24 February 2014

The Custody of Nigeria

Construction of St Francis of Assisi Church in Enugu, Nigeria

There is one less item on my "bucket list" now that I have had an opportunity to visit our Capuchin Custody of Nigeria. I was invited here to give a series of seminars to the brothers of the Custody. I spoke to the Custody's twenty-five post-novices last Saturday, and will speak to the perpetually professed brothers this week.
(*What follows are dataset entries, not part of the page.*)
Relaxed structures: P21/m Pt6Si5(001) on R-3m B6As(01-12)

3 cells of Pt6Si5(001) on 2 of B6As(01-12), with [100] along [2-1-10]; the film is strained by +0.6% and −0.7% in the plane and +0.2% along its normal. The learned potential PET-MAD placed the film on the substrate, for up to three pairs of terminations. DFT then relaxed up to 6 Å on each side of the interface, with the rest of the substrate held and the rest of the film rigid, and the same atoms of each slab alone.

The interface (20 As, 120 B, 36 Pt and 30 Si atoms), relaxed in r2SCAN+rVV10:
206
Lattice="0 6.13 0 -10.6216 0 0 0 0 48" pbc="T T F"
B -6.945 3.069 7.207
B -1.634 3.069 7.207
B -5.553 2.263 7.312
B -0.242 2.263 7.312
B -5.552 3.874 7.314
B -0.242 3.874 7.314
As -8.076 6.129 7.371
As -2.765 6.129 7.371
B -7.005 1.594 8.065
B -1.694 1.594 8.065
B -7.004 4.538 8.068
B -1.693 4.538 8.068
B -9.706 3.068 8.388
B -4.395 3.068 8.388
B -7.994 3.066 8.57
B -2.683 3.066 8.57
B -5.413 1.631 8.88
B -0.102 1.631 8.88
B -5.414 4.504 8.883
B -0.103 4.504 8.883
As -9.653 0.002 9.221
As -4.343 0.002 9.221
B -6.888 2.108 9.791
B -1.577 2.108 9.791
B -6.89 4.021 9.794
B -1.58 4.021 9.794
B -5.394 3.066 9.879
B -0.084 3.066 9.879
B -8.758 0 10.998
B -3.447 0 10.998
B -7.274 0.954 11.066
B -1.963 0.954 11.066
B -7.275 5.176 11.066
B -1.964 5.176 11.066
As -9.727 3.064 11.619
As -4.416 3.064 11.619
B -8.738 1.383 12.03
B -3.427 1.383 12.03
B -8.738 4.747 12.03
B -3.427 4.747 12.03
B -6.177 0 12.283
B -0.866 0 12.283
B -9.739 0 12.526
B -4.428 0 12.526
B -7.178 1.383 12.778
B -1.868 1.383 12.778
B -7.178 4.747 12.778
B -1.868 4.747 12.778
As -6.193 3.065 13.2
As -0.882 3.065 13.2
B -7.142 0 13.816
B -1.831 0 13.816
B -8.643 0.949 13.752
B -3.332 0.949 13.752
B -8.643 5.18 13.752
B -3.332 5.18 13.752
B -9.046 2.115 15.015
B -3.735 2.115 15.015
B -10.547 3.065 14.951
B -5.237 3.065 14.951
B -9.046 4.014 15.015
B -3.735 4.014 15.015
As -6.185 0 15.567
As -0.875 0 15.567
B -10.511 1.682 15.989
B -5.2 1.682 15.989
B -10.511 4.448 15.989
B -5.2 4.448 15.989
B -7.95 3.065 16.241
B -2.639 3.065 16.241
B -6.201 3.065 16.484
B -0.89 3.065 16.484
B -8.951 1.682 16.737
B -3.641 1.682 16.737
B -8.951 4.448 16.737
B -3.641 4.448 16.737
As -7.966 0 17.158
As -2.655 0 17.158
B -10.416 2.115 17.71
B -5.105 2.115 17.71
B -10.416 4.014 17.71
B -5.105 4.014 17.71
B -8.914 3.065 17.774
B -3.604 3.065 17.774
B -7.01 0 18.909
B -1.699 0 18.909
B -5.508 0.949 18.973
B -0.198 0.949 18.973
B -5.508 5.18 18.973
B -0.198 5.18 18.973
As -7.958 3.065 19.525
As -2.648 3.065 19.525
B -6.973 1.383 19.947
B -1.662 1.383 19.947
B -6.973 4.747 19.947
B -1.662 4.747 19.947
B -9.723 0 20.2
B -4.412 0 20.2
B -7.974 0 20.442
B -2.663 0 20.442
B -5.414 1.383 20.695
B -0.103 1.383 20.695
B -5.414 4.747 20.695
B -0.103 4.747 20.695
As -9.744 3.065 21.099
As -4.422 3.063 21.105
B -6.882 0.946 21.649
B -5.384 0.005 21.735
B -1.56 0.952 21.683
B -6.884 5.184 21.66
B -1.562 5.18 21.669
B -0.07 6.126 21.742
B -8.791 3.06 22.838
B -3.451 3.066 22.84
B -7.28 2.1 22.895
B -7.297 4.019 22.911
B -1.963 4.035 22.949
B -1.962 2.114 22.977
As -4.455 0.016 23.499
As -9.767 6.118 23.521
B -8.734 1.651 23.838
B -3.446 4.481 23.84
B -3.444 1.685 23.907
B -8.752 4.443 23.901
B -6.187 3.051 24.09
B -0.893 3.095 24.226
B -4.458 3.085 24.301
B -9.751 3.052 24.362
B -7.148 1.644 24.6
B -7.18 4.416 24.627
B -1.906 1.723 24.736
B -1.917 4.505 24.669
As -0.908 0.04 25.214
As -6.221 6.064 25.226
B -8.614 2.159 25.47
B -3.465 4.019 25.524
B -3.411 2.272 25.576
B -8.612 3.871 25.562
B -7.067 3.006 25.653
B -1.898 3.158 25.764
Si -8.958 1.107 27.048
Pt -4.584 5.155 26.974
Si -3.893 1.356 27.3
Si -6.049 3.289 27.388
Si -8.867 4.612 27.396
Pt -0.249 6.003 27.562
Si -1.412 3.395 27.714
Pt -7.045 6.108 27.774
Si -2.542 5.577 27.971
Pt -1.955 1.519 29.171
Pt -5.328 1.618 29.175
Pt -10.271 3.86 29.187
Pt -8.933 1.427 29.35
Pt -3.501 3.904 29.338
Pt -7.292 3.807 29.352
Si -7.145 0.042 30.193
Si -0.093 0.048 30.151
Si -3.679 0.07 30.229
Si -5.437 3.213 30.944
Si -1.862 3.154 30.974
Si -8.932 3.116 31.081
Pt -5.436 0.827 31.905
Pt -1.879 0.802 31.924
Pt -8.969 0.779 32.004
Pt -7.17 4.532 32.036
Pt -3.686 4.521 32.027
Pt -0.142 4.512 31.955
Si -7.185 2.196 32.964
Si -3.645 2.196 32.964
Si -0.104 2.196 32.964
Si -8.956 5.277 33.827
Si -5.415 5.277 33.827
Si -1.874 5.277 33.827
Pt -8.956 1.532 34.655
Pt -5.415 1.532 34.655
Pt -1.875 1.532 34.655
Pt -7.185 3.842 34.732
Pt -3.645 3.842 34.732
Pt -0.104 3.842 34.732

Although there was at least one previous attempt to establish a Capuchin mission in Nigeria, we have had a continuous presence there only since the early 1990's. It was established as a Custody of the Province of Tuscany in 1994. It was the only jurisdiction of the Order established during my nine-month assignment as General Secretary of the Order so the Decree of Establishment bears my signature. Since then I have always harbored a desire to see what my hand hath wrought.

The beginnings of the Custody can, in some sense, be traced back to my home province of Mid-America. In the late 1970's, Clement Emodi was a young Nigerian doing university studies in Omaha, Nebraska. He felt a call to religious life so he applied and was accepted into the 1980-81 novitiate class of the Mid-America Province. Rather than make profession in the Mid-America Province, however, he decided to return to Nigeria and ask the bishop to invite Capuchins to his diocese. His persistence paid off, as the Bishop asked the then-General Minister Br. Flavio Roberto Carraro to open a mission in his Diocese of Onitsha. Clement, who now goes by his given name of Akosa, was the first Nigerian to be professed a Capuchin.

The Custody now has almost sixty temporarily- and perpetually-professed brothers. They have expanded their presence to seven fraternities in several different dioceses. The photograph above was taken at one of their newer fraternities. St Francis of Assisi Friary is their second fraternity in Enugu.